QUESTIONS ON THE MATERIAL –
#1 What does the excerpt below on Albanian asylum claims say about these points?
(a) How many of the people arriving in small boats "this year" are Albanian?
(b) Who has said there is no reason why Albanian asylum seekers cannot be returned immediately?
(c) What figure is given for "our rejection rate"?
#2 Which countries deem Albania safe for returns, according to the excerpt on Albanian asylum claims? List them all.

Fifthly, and most significantly, a third of all those arriving in small boats this year, almost 13,000 people, are Albanian, yet Albania is a safe, prosperous European country. It is deemed safe for returns by Germany, France, Italy and Sweden. It is an EU accession country, a NATO ally and a member of the same convention against trafficking as the United Kingdom. The Prime Minister of Albania himself has said there is no reason why we cannot return Albanian asylum seekers immediately. Last year, Germany, France, Belgium and Sweden all rejected almost 100% of Albanian asylum claims, yet our rejection rate is just 45%. That must not continue, so today I can announce a new agreement with Albania and a new approach.

LISTED RECORDS –
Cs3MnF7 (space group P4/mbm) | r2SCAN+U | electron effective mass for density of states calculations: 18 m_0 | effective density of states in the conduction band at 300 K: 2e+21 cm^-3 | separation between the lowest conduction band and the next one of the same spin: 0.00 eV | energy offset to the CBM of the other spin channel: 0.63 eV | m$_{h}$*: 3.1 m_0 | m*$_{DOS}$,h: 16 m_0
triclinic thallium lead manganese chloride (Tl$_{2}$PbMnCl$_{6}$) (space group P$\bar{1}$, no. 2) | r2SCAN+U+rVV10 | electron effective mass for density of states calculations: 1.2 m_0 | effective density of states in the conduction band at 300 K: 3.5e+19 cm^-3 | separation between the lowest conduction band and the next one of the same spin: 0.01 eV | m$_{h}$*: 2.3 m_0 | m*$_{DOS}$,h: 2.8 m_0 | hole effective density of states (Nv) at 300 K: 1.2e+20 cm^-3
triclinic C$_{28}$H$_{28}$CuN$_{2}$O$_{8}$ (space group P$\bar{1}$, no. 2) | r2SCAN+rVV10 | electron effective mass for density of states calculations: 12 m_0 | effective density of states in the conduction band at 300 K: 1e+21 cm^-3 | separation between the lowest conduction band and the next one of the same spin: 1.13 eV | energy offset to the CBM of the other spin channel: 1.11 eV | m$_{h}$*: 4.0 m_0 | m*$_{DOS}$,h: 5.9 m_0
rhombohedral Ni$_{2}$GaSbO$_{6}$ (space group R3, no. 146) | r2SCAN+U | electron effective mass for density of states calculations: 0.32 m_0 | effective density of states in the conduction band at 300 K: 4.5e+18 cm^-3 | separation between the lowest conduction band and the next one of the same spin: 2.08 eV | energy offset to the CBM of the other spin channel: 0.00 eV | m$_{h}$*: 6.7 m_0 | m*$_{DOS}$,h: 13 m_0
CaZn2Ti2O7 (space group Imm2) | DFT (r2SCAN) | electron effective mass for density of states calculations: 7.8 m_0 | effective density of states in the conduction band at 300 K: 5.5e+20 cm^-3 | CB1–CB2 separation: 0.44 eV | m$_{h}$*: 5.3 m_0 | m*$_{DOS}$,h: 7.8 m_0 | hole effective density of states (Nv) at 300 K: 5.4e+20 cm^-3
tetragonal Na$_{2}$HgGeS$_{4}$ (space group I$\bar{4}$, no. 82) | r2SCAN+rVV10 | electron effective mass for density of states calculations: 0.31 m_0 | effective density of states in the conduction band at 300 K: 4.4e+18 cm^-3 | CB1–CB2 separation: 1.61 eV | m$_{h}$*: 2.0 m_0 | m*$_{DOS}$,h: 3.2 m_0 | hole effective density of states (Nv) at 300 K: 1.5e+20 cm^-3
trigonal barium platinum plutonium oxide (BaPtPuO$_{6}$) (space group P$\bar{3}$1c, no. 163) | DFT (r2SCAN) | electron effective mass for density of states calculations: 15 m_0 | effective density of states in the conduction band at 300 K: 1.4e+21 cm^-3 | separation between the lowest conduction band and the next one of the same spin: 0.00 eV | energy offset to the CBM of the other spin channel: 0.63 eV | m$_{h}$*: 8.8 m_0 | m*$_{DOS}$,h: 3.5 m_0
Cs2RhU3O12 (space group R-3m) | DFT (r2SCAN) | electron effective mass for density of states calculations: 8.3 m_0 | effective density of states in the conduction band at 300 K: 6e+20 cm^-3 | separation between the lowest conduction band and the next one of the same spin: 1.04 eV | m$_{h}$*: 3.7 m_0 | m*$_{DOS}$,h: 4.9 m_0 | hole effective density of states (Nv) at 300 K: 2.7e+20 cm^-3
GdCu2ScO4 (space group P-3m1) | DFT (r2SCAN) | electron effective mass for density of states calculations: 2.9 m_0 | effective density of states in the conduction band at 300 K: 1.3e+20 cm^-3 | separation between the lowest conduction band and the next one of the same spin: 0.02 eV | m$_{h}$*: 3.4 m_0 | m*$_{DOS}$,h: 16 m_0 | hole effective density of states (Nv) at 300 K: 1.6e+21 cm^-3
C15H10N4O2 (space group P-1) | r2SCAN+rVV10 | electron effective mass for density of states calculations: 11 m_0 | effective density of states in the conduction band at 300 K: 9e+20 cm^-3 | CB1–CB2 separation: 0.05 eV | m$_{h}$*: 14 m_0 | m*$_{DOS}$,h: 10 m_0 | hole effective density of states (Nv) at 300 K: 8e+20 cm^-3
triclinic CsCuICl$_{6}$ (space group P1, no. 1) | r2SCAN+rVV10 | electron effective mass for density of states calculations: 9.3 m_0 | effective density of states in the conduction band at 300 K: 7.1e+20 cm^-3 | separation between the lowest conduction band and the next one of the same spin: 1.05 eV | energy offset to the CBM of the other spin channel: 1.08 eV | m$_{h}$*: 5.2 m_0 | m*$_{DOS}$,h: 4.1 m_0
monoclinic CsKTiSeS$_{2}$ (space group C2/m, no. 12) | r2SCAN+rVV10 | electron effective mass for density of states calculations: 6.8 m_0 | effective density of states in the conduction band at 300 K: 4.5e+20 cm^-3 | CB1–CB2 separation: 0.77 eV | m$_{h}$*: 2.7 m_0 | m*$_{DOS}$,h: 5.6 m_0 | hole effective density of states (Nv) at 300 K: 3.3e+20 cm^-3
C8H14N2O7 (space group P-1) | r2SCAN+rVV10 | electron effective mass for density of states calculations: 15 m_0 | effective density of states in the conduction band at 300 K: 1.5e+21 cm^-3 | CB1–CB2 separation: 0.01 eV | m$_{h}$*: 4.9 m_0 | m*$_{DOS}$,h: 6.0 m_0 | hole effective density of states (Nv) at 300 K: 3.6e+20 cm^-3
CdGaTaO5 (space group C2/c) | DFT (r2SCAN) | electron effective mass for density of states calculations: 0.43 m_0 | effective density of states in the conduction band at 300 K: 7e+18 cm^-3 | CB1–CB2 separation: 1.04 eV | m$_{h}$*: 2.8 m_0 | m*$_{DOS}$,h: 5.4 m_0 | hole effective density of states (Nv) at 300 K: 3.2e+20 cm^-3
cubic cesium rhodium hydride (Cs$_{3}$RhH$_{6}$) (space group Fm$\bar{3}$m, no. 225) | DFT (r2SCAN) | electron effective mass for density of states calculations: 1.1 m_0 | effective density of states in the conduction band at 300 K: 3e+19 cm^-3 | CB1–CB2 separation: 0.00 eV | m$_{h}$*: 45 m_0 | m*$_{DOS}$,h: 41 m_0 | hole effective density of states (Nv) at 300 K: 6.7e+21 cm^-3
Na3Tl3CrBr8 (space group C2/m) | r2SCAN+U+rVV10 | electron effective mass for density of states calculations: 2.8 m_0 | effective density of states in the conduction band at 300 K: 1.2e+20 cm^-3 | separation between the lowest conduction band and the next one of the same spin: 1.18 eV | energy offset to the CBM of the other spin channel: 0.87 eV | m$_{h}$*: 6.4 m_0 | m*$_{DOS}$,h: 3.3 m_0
--
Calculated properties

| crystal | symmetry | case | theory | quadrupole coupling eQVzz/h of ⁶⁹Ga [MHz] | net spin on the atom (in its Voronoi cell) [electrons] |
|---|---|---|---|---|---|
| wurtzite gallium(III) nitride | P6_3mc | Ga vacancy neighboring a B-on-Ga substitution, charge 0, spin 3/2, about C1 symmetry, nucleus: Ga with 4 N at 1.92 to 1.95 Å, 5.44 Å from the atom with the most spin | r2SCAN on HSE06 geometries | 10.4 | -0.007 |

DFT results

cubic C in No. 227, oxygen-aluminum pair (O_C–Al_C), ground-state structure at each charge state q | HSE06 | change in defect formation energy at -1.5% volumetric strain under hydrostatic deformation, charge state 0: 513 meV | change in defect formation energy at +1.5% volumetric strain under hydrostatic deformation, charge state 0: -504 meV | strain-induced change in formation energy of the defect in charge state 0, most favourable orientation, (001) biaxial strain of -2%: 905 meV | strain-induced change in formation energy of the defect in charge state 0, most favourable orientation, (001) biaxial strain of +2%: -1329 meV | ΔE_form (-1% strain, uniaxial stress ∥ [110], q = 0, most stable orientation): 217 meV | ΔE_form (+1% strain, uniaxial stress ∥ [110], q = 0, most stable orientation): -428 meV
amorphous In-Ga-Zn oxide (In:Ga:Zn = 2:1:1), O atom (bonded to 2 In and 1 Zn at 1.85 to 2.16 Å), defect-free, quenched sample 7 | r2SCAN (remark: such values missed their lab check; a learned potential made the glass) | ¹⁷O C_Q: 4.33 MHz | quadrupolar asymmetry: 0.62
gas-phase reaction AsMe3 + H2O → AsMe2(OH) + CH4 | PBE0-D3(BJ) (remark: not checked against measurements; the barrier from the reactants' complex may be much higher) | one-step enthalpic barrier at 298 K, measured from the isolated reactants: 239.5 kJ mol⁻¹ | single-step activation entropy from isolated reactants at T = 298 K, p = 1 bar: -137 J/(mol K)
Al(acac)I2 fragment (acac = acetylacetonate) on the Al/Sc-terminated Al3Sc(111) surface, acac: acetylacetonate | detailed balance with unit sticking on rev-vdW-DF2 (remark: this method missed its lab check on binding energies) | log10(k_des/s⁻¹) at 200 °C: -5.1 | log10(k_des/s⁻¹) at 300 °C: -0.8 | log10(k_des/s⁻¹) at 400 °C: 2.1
* * *
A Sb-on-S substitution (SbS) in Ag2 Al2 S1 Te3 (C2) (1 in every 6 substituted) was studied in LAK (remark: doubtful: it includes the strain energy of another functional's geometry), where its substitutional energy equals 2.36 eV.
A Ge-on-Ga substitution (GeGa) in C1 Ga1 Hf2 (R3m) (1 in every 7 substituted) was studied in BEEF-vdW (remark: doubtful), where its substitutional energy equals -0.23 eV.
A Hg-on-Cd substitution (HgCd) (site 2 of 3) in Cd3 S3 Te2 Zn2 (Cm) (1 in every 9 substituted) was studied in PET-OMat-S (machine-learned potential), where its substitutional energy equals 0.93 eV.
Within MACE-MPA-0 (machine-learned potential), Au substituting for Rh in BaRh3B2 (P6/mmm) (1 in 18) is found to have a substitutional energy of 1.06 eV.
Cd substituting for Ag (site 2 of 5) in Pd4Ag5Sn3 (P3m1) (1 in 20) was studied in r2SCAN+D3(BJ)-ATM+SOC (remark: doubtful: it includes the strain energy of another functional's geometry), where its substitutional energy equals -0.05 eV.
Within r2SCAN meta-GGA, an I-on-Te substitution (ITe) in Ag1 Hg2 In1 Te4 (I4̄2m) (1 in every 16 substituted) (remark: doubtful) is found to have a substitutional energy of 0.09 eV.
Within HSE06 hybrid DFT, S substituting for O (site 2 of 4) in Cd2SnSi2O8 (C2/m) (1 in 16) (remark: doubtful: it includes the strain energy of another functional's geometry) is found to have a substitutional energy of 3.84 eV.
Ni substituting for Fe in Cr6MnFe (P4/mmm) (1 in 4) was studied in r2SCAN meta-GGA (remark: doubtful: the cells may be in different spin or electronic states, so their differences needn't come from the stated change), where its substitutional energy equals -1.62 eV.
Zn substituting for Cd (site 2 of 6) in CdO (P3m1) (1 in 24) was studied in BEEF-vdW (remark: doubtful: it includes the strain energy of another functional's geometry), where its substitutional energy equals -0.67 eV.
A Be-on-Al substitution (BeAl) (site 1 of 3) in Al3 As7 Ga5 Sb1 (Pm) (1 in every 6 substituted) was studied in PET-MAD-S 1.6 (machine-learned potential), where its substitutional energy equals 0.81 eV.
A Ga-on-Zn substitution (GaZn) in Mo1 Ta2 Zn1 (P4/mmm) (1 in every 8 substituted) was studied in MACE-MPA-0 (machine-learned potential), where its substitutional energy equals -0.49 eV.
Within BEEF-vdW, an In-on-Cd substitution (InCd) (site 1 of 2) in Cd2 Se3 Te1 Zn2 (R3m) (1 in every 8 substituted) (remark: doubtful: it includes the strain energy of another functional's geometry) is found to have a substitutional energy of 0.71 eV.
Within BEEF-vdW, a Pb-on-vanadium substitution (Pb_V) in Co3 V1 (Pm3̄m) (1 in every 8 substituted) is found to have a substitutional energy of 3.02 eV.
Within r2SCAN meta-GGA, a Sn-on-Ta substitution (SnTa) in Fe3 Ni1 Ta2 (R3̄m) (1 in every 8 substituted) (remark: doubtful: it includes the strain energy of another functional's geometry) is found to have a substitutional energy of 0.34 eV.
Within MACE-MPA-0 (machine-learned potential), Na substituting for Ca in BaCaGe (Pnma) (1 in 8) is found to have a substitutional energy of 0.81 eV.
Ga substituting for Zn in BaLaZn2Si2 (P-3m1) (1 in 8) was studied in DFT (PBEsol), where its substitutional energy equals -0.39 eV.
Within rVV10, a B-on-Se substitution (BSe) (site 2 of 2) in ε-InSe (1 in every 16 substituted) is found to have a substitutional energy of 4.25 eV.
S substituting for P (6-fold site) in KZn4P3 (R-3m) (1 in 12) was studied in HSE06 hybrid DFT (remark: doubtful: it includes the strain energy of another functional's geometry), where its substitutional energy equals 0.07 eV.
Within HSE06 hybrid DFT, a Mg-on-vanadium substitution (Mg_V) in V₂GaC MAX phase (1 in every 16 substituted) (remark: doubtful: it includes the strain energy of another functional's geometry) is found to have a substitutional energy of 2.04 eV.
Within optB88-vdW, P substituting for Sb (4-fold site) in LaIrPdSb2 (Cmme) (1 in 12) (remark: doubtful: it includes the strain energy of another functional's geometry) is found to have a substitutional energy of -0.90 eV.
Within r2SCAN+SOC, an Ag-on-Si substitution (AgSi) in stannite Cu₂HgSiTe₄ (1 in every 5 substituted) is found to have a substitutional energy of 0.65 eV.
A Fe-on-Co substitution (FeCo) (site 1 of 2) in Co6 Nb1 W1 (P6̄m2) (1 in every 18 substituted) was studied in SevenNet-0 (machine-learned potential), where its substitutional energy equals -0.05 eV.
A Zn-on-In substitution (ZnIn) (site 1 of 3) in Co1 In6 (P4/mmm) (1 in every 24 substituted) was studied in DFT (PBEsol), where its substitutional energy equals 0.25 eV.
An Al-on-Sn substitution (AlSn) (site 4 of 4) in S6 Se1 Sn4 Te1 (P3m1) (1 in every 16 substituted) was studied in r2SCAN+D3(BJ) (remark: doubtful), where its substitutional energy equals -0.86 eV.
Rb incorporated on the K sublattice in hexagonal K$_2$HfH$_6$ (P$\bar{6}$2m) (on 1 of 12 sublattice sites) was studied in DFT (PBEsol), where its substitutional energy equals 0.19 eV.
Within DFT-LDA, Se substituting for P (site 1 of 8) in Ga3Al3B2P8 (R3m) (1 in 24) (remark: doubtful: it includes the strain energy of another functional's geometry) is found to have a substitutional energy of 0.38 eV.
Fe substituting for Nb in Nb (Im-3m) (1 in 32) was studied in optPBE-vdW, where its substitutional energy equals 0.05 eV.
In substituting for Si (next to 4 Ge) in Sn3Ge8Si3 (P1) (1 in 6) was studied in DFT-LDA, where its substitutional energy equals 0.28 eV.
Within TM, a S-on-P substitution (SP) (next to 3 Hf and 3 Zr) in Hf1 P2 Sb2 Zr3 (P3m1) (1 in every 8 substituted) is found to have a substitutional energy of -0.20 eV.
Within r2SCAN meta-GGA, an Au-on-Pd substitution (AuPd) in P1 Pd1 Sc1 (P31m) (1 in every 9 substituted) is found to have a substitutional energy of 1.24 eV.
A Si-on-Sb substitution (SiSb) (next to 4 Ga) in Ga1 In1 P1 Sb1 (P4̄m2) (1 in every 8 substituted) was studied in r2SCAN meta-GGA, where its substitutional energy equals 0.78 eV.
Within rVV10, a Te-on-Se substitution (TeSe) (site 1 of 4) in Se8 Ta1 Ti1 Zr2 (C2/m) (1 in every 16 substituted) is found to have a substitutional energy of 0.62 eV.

ANSWER SECTION –
#1
(a) Almost 13,000, a third of the total.
(b) The Prime Minister of Albania.
(c) 45%.

#2 Germany, France, Italy and Sweden.